In Which I Interview an Insincere Reformer
I recently had a fascinating exchange with a smart journalist. He wrote, "I'm looking into the major donors from across the country who tried to influence school board races. Critics have questioned the[ir] motives...To what extent are they sincere in advancing reforms they believe in?"
I was struck by how little the question surprised me. After all, supporters of charter schooling, test-based accountability, mayoral control, overhauling teacher tenure and pay, and the like are routinely denounced as "corporatists" or worse. Given that they haven't yet definitively disproved such charges, they must be true. But why are these foundations assiduously pursuing a malevolent, covert agenda?
To learn the truth, I set out to interview an Insincere Reformer. I found him by hitting one of those watering holes that those fancy foundation staff frequent and hitting the palm of the bartender until he pointed out a likely suspect. I walked up, approaching a slick-dressed guy wearing a fedora and drinking a scotch.
"Hidy," I said. I pulled up a chair. "Look, I don't want to waste your time," I said. "I'm trying to talk to an insincere reformer. I heard you're one of 'em."
"Yep," he said, taking a drag on his electric Blu stogie. "That's me. I help dream up insincere education 'reforms' that can help provide cover as we work to dismantle America's schools."
"Why would choose such a horrific line of work?" I asked.
"It's a conspiracy, dude. I can't just say. That's not what conspirators do." He paused. "But, if you were to ask the right questions, I might let a hint slip." He stopped. "Oh, and I really hated my high school social studies teacher, who gave me a week of detention once when I defended the Iraq War."
"How'd you wind up being an insincere reformer?" I asked.
He thought for a moment. "Well, I originally wanted to lobby for big tobacco or the NRA, but tobacco stopped hiring and the NRA only had jobs in its Washington office. I wanted to spend more time hanging out in hotspots like Denver, Indianapolis, Memphis, Milwaukee, and Detroit, and state capitals like Tallahassee and Sacramento. Education reform was obviously the way to go."
"Gotcha," I said. "So, let me ask you this. What's the game plan? What is it about education that's so appealing to you profiteering foundation types?"
"Sheesh," he sighed. "You're a little slow. K-12 schools spend $600 billion a year. That's a big chunk of change for us to get our slimy, double-dealing hands on."

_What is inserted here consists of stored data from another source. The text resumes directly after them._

trigonal GaInBP3(11-20) surface [P3m1], 7.5 Å thin film / GGA-PBEsol / CBM depth below vacuum: 4.3 eV
tetragonal AlInCs2Br4Cl2 [I4/mmm] / GGA-PBE / hole conductivity effective mass (directional harmonic mean): 0.879 mₑ / highest zone-center phonon frequency of the computed cell: 346.6 cm-1
La2YS3 [Immm] / LDA (VWN) / density of states within about 0.4 eV of the Fermi energy: 0.539 states/eV per atom
Be2Al3GaO8 [Pm], neutral O vacancy (site 5 of 8), 42-atom cell / GGA-PBE / mean radial shift ⟨Δr⟩ of the defect's first neighbours (negative if inward): 0.045 Å / maximum host-atom displacement Δr_max: 0.240 Å
cubic ZnMn(110) surface [Pm-3m], 6.2 Å thin film / GGA-PBEsol / density of states within about 0.2 eV of the Fermi energy: 0.876 states/eV per atom / DOS spin polarization near E_F: -55.64 % / max. atomic spin moment m_s: 3.390 Bohr magnetons
cubic Ni [Fm-3m] / revPBE / density of states within about 0.2 eV of the Fermi energy: 1.607 states/eV per atom / Fermi velocity averaged over the Fermi surface: 2.956 10⁵ m/s / DOS spin polarization near E_F: -79.59 % / max. atomic spin moment m_s: 0.689 Bohr magnetons [measured: ordered moment = 0.6 μB (for Ni, reduced to saturation at 0 K)]
triclinic NaH2As3O9 [P-1] / HSE06@PBE / calculated largest energy gap near the Fermi level: 4.700 eV / calculated ε(lowest unoccupied) − ε(highest occupied): 4.700 eV
tetragonal perovskite TiPbO3, lead-site indium, In doping level: 25% / r²SCAN / calculated largest energy gap near the Fermi level: 0.783 eV / calculated ε(lowest unoccupied) − ε(highest occupied): 0.457 eV
tetragonal FeS [P4/nmm], isolated sheet, thickness 1 layer / PBE+D3(BJ) / average distance from each atom to its closest neighbor: 2.161 Å / thickness between the outermost atoms: 2.446 Å / a-axis lattice constant: 3.563 Å
monoclinic SnHfSe4 [C2/m] / PBE+D3(BJ) / avg. interlayer spacing: 6.014 Å
K2Na2H4SeS3 [Cm] / PBE0+D3(BJ) (remark: doubtful: it includes the strain energy of another functional's geometry) / energy relative to the composition-weighted average of KNaH2S2 and KNaH2Se2 in their Pm forms: -1.134 meV/atom
monoclinic PdTi2ZrSi4 [Pm] / GGA-PBE / density of states within about 0.4 eV of the Fermi energy: 0.623 states/eV per atom
monoclinic Co4ZrCaSi4(010) surface [C2/m], 3.8 Å thin film / SevenNet-l3i5 (machine-learned potential) / surface energy γ: 1.9 J m-2
orthorhombic WTaSi4(010) surface [Cmmm], 8.0 Å thin film / GGA-PBE / density of states within about 0.2 eV of the Fermi energy: 0.391 states/eV per atom
monoclinic Sc4O3Se2S [C2] / GGA-PBE / volume: 17 Å3/atom
Fe, (111) slab, ~8 Å thick, outermost Fe replaced by Ag / GGA-PBE / density of states within about 0.2 eV of the Fermi energy: 0.783 states/eV per atom / max. atomic spin moment m_s: 2.621 Bohr magnetons
Y2ScInN4 [Cm] / GGA-PBE / hole conductivity effective mass (directional harmonic mean): 0.565 mₑ / shear modulus (VRH average): 93.98 GPa / modulus of elasticity (Hill average): 235.2 GPa
hexagonal InCsO2 [P63/mmc] / GGA-PBEsol / calculated direct gap E_g,dir: 2.099 eV
tetragonal ZnMgO2 [P4/mmm] / GGA-PBE / ρ: 5.100 g/cm^3 / average distance from each atom to its closest neighbor: 2.144 Å / average nearest-neighbor distance around Mg (CN = 6): 2.148 Å / average nearest-neighbor distance around Zn (CN = 6): 2.148 Å
trigonal In3PAs2(11-20) surface [P3m1], 4.3 Å thin film / GGA-PBE / average distance from each atom to its closest neighbor: 2.570 Å / distance between the top and bottom atomic planes of the slab: 2.811 Å / smallest interatomic separation: 2.511 Å
trigonal GaInS2 [P-3m1], isolated sheet, thickness 1 layer / PBE+D3(BJ) / hole conductivity effective mass (directional harmonic mean): 3.483 mₑ
tetragonal Fe2PBr [P4mm] / rev-vdW-DF2 / formation enthalpy: -0.1 eV/atom
tetragonal ZnGeP2 [P-4m2], phosphorus-site sulfur, 1 in every 16 substituted / PW91 (remark: doubtful: it includes the strain energy of another functional's geometry) / substitution energy: 0.0 eV
Hf2Ti3CN4 [R-3m], V substituting for Ti (site 2 of 2), 1 in 12 / r²SCAN / a-axis lattice constant: 3.108 Å / c-axis lattice parameter: 37.61 Å / average distance from the dopant site to its 6 nearest neighbors: 2.155 Å / lattice volume change on a per-atom basis: -0.421 %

"Hmmm," I said. "But you guys are aren't even a nonprofit--you're a bloody foundation. You're giving money away, you're not taking it. So how does changing teacher evaluation or adopting mayoral control put money in your pocket?"
"You're a step behind, my friend, a step behind," he said. "You see, I and my fellow grant officers may not be raking it in, but there are companies out there that will sell tests and technology to schools."
"But haven't those big vendors always sold tests, instructional materials, and technology to schools?" I asked.
"Well, yes. But now they'll be able to sell more."
"Oh," I said.
"Yes," he said.
We looked at each other for a moment. "What I still don't get," I said, "is what that does for you. I get why sleazy vendors or schools of education may benefit from striking sweetheart deals with mayors or for professional development, but I don't understand how you personally benefit. I mean, you don't get a cut or a commission. Changing a law doesn't get you a finder's fee. It's not like many former foundation staff get cushy, big-dollar private sector jobs. And it's not like Bill Gates, Eli Broad, or one of the Waltons are looking to score a couple bucks in kickbacks. So what's the advantage of being an insincere reformer?"
"Huh," he said. "You know what? We may need to give this a bit more thought."